PROVIDED PASSAGE:
════

You are viewing a plain text version of this content. The canonical link for it is here.
Posted to issues@flink.apache.org by "ASF GitHub Bot (JIRA)" <ji...@apache.org> on 2018/06/11 12:13:00 UTC

[jira] [Commented] (FLINK-9280) Extend JobSubmitHandler to accept jar files

    [ https://issues.apache.org/jira/browse/FLINK-9280?page=com.atlassian.jira.plugin.system.issuetabpanels:comment-tabpanel&focusedCommentId=16507950#comment-16507950 ] 

ASF GitHub Bot commented on FLINK-9280:
---------------------------------------

GitHub user zentol opened a pull request:

    https://github.com/apache/flink/pull/6147

    [FLINK-9280][rest] Rework JobSubmitHandler to accept jar/artifact files

    ## What is the purpose of the change
    
    This PR reworks the `JobSubmitHandler` to also accept jar/artifact files. Previously these files had to be uploaded preemptively to the blob-service by the client. With this change the entire job submission goes through REST.
    
    This PR addresses 3 JIRAs in total:
    
    **FLINK-9382**
    Directories given to the blob-service (primarily a use-case for the distributed cache) are currently silently zipped, and later unzipped by the `FileCache`. This tightly coupled the zipping logic in the blob-service to the unzipping logic of the `FileCache`. The blob-service neither unzipped the directory if the blob was requested, nor did it provide any means of doing so manually, nor did it inform the user as to whether the requested blob is a zip or not.

════

PROBLEM REQUIREMENTS:
According to the message on FLINK-9280, which component later unzips the directories that the blob-service has silently zipped?

════

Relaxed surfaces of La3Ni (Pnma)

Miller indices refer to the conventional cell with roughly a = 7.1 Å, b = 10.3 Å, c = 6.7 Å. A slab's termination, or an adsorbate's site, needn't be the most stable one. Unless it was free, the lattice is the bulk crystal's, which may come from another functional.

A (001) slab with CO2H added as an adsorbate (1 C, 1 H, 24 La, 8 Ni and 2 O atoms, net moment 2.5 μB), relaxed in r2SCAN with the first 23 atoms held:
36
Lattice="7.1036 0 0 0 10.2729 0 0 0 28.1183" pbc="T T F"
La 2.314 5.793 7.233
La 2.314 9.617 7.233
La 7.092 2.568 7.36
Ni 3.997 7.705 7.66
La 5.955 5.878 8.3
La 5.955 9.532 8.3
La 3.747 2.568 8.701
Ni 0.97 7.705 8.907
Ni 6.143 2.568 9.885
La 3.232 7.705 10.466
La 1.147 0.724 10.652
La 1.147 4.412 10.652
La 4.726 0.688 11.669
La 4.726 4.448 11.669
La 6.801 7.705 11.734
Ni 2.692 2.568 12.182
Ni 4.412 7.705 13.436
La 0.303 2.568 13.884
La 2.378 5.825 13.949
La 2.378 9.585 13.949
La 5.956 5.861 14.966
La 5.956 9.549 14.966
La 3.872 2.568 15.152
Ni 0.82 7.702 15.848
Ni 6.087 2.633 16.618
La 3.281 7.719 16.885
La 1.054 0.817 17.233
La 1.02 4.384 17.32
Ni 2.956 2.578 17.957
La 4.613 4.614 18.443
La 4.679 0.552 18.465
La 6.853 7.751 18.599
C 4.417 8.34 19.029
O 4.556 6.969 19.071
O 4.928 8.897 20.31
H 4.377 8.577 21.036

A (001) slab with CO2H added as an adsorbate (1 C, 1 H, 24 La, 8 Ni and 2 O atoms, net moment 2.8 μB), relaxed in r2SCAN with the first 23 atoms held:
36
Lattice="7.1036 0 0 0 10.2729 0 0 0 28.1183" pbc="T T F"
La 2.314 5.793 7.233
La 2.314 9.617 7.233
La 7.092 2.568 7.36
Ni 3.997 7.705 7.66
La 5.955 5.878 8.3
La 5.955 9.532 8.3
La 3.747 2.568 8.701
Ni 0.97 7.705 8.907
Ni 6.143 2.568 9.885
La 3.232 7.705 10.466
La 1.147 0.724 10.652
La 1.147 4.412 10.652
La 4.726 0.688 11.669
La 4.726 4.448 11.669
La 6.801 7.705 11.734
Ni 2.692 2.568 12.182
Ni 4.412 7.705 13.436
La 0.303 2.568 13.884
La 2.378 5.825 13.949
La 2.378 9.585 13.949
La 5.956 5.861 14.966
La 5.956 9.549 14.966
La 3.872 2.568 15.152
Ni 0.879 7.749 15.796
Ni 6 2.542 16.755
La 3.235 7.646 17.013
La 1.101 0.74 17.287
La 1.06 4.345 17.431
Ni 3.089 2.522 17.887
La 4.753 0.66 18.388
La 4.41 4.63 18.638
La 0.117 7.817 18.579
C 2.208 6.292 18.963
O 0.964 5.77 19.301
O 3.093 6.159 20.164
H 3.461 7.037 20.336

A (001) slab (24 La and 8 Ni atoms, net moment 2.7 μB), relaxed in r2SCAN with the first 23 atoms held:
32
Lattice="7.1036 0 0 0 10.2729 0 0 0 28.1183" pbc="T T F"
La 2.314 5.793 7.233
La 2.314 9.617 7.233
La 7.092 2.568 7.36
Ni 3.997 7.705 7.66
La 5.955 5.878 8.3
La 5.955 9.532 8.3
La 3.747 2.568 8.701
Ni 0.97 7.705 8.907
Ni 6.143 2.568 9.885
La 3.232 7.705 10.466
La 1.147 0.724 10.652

════

ANSWER BELOW:
The `FileCache`.